Bitter melon, sliced and salted

Here’s a recipe to get you started. (I confess, it’s the only thing I know to do with bitter melon. But it’s pretty tasty.)

Goya Champuru (Bitter melon with tofu and egg)

Ingredients

1/2 bitter melon, prepared as above
1/2 medium onion, sliced thinly
1 spring onion or small bunch of Chinese chives, cut into 2-cm lengths
200 grams extra-firm tofu, cut into chunks (get it from an Asian grocer, if possible)
200 grams pork loin, sliced thinly (can be replaced with chicken or omitted completely)
2 eggs, mixed well
1 tablespoon mirin (sweetened Japanese rice wine)
Soy sauce and/or salt, to taste
1 teaspoon oil, or as needed for cooking

Method

  1. Heat a large wok or frying pan.

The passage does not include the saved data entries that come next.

## B6As(10-11) [R-3m]/CaTe(100) [Fm-3m] interface
r2SCAN+rVV10 results
W_sep: 0.759 J/m2
shortest nearest-neighbor distance across the interface: 2.28 angstrom
interfacial dipole energy: 2.70 eV

## Pd(111) [Fm-3m]/YIr2(111) [Fd-3m] interface
r2SCAN+rVV10 results
W_sep: 4.29 J/m2
shortest nearest-neighbor distance across the interface: 2.52 angstrom
contact potential difference (CPD): 1.55 eV

## La2O2Te(102) [I4/mmm]/GaAs(100) [F-43m] interface, lattice match 4
r2SCAN+rVV10 results
W_sep: 0.640 J/m2
shortest nearest-neighbor distance across the interface: 1.90 angstrom
interfacial dipole energy: -1.75 eV

## GaSe(0001) [P6_3/mmc]/Al5C3N(0001) [P6_3/mmc] interface
r2SCAN+rVV10 results
W_sep: 0.307 J/m2
shortest nearest-neighbor distance across the interface: 3.30 angstrom
interfacial dipole energy: 0.00351 eV

## P21/m ZrTe3(001) on R-3m Bi2Te3(0001), fit 2
r2SCAN+rVV10 results
remark: this method failed a lab check: work of separation
W_sep: 0.321 J/m2

## P4/nmm ZrS(001) on P63/mmc BN(0001)
r2SCAN+rVV10 results
remark: this method failed a lab check: work of separation
W_sep: 0.377 J/m2

## HfTe3(001) [P2_1/m]/TiC(100) [Fm-3m] interface
r2SCAN+rVV10 results
W_sep: 0.568 J/m2
shortest nearest-neighbor distance across the interface: 3.06 angstrom
contact potential difference (CPD): 0.256 eV

## double-layer As2Te3
r2SCAN+rVV10 results
remark: this method failed a lab check: work of separation
work of separation W_sep: 0.342 J/m2

## TiW(100) [Fd-3m] [bcc (100)]/KAlF4(001) [P4/mbm] interface
r2SCAN+rVV10 results
remark: this method failed a lab check: work of separation
W_sep: 0.157 J/m2

## ThTe(110) [Pm-3m]/TaN(100) [Fm-3m] interface, lattice match 2
r2SCAN+rVV10 results
W_sep: 1.78 J/m2
shortest nearest-neighbor distance across the interface: 2.58 angstrom
contact potential difference (CPD): -0.447 eV

## Fm-3m CaO(100) on P-4m2 Si3Ge(110) [diamond structure (100)]
r2SCAN+rVV10 results
W_sep: 1.34 J/m2
shortest nearest-neighbor distance across the interface: 1.75 angstrom
interfacial dipole energy: -3.27 eV

## Im-3m Ta(100) on I41/a CaZnF4(001)
r2SCAN+rVV10 results
remark: this method failed a lab check: work of separation
W_sep: 1.49 J/m2

## CuAlO2(01-12) [R-3m]/NiO(100) [Fm-3m] interface
r2SCAN+rVV10 results
W_sep: 2.06 J/m2
shortest nearest-neighbor distance across the interface: 1.95 angstrom
interfacial dipole energy: 0.973 eV

## CdP2(100) [Pna2_1]/CaSb2O6(10-12) [P-31m] interface
r2SCAN+rVV10 results
W_sep: 1.26 J/m2
shortest nearest-neighbor distance across the interface: 1.61 angstrom
interfacial dipole energy: -0.516 eV

## SrZnF4(001) [I4_1/a]/MoS2(0001) [P6_3/mmc] interface, lattice match 2
r2SCAN+rVV10 results
W_sep: 0.278 J/m2
shortest nearest-neighbor distance across the interface: 3.01 angstrom
interfacial dipole energy: 0.243 eV

## In2S3(001) [I4_1/amd]/Cu2HgGeS4(001) [I-42m] interface
r2SCAN+rVV10 results
W_sep: 0.634 J/m2
shortest nearest-neighbor distance across the interface: 2.37 angstrom
interfacial dipole energy: 0.252 eV

## BaBiO3(10-1) [C2/m]/InP(110) [F-43m] interface
r2SCAN+rVV10 results
W_sep: 1.86 J/m2
shortest nearest-neighbor distance across the interface: 1.53 angstrom
interfacial dipole energy: 0.919 eV

## C2221 Y3TaO7(010) on Pna21 CdP2(100)
r2SCAN+rVV10 results
W_sep: 0.690 J/m2
shortest nearest-neighbor distance across the interface: 2.15 angstrom
interfacial dipole energy: -0.0444 eV

## W(100) [Im-3m]/Cu3Sn(001) [Pmmn] interface, lattice match 2
r2SCAN+rVV10 results
W_sep: 3.97 J/m2
shortest nearest-neighbor distance across the interface: 2.51 angstrom
contact potential difference (CPD): -0.223 eV

## Fd-3m TiW(100) [bcc (100)] on Im-3m Fe(100)
r2SCAN+rVV10 results
W_sep: 3.77 J/m2
shortest nearest-neighbor distance across the interface: 2.27 angstrom
contact potential difference (CPD): -0.0318 eV

## P3121 BaZnO2(10-10) on Fd-3m Si(111)
r2SCAN+rVV10 results
W_sep: 2.40 J/m2
shortest nearest-neighbor distance across the interface: 1.64 angstrom
interfacial dipole energy: -1.28 eV

## Ta2C(0001) with a Sr(111) overlayer
r2SCAN+rVV10 results
W_sep: 2.13 J/m2
interfacial work of adhesion (bounded above by 2γ of the metal): 0.859 J/m2
equilibrium contact angle: 0 degrees
vertical distance across the interface: 3.03 angstrom

## Nb3Te(110) [Pm-3n]/ZrO2(110) [Pca2_1] interface
r2SCAN+rVV10 results
remark: this method failed a lab check: work of separation
W_sep: 2.54 J/m2

## P63/mmc LaSeF(10-10) on R-3m LiRhO2(10-14)
r2SCAN+rVV10 results
W_sep: 0.643 J/m2
shortest nearest-neighbor distance across the interface: 1.90 angstrom
interfacial dipole energy: 0.0544 eV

Add enough oil to just coat the bottom.
  2. Add onions and cook until translucent. Add pork or chicken, if using, and sauté until no longer pink.
  3. Add spring onion or chives and bitter melon.
  4. Season with mirin and soy sauce or salt. Keep in mind that the bitter melon has absorbed some salt during the de-bittering process; you may want to taste before adding any.
  5. Add tofu, and toss together until tofu just starts to crumble.
  6. Add the eggs, and turn off the heat – the eggs will keep cooking with the residual heat. Serve with steamed rice.

*Bonus geek points for those who get both literary references in the post title. Hey, your English major should be good for something.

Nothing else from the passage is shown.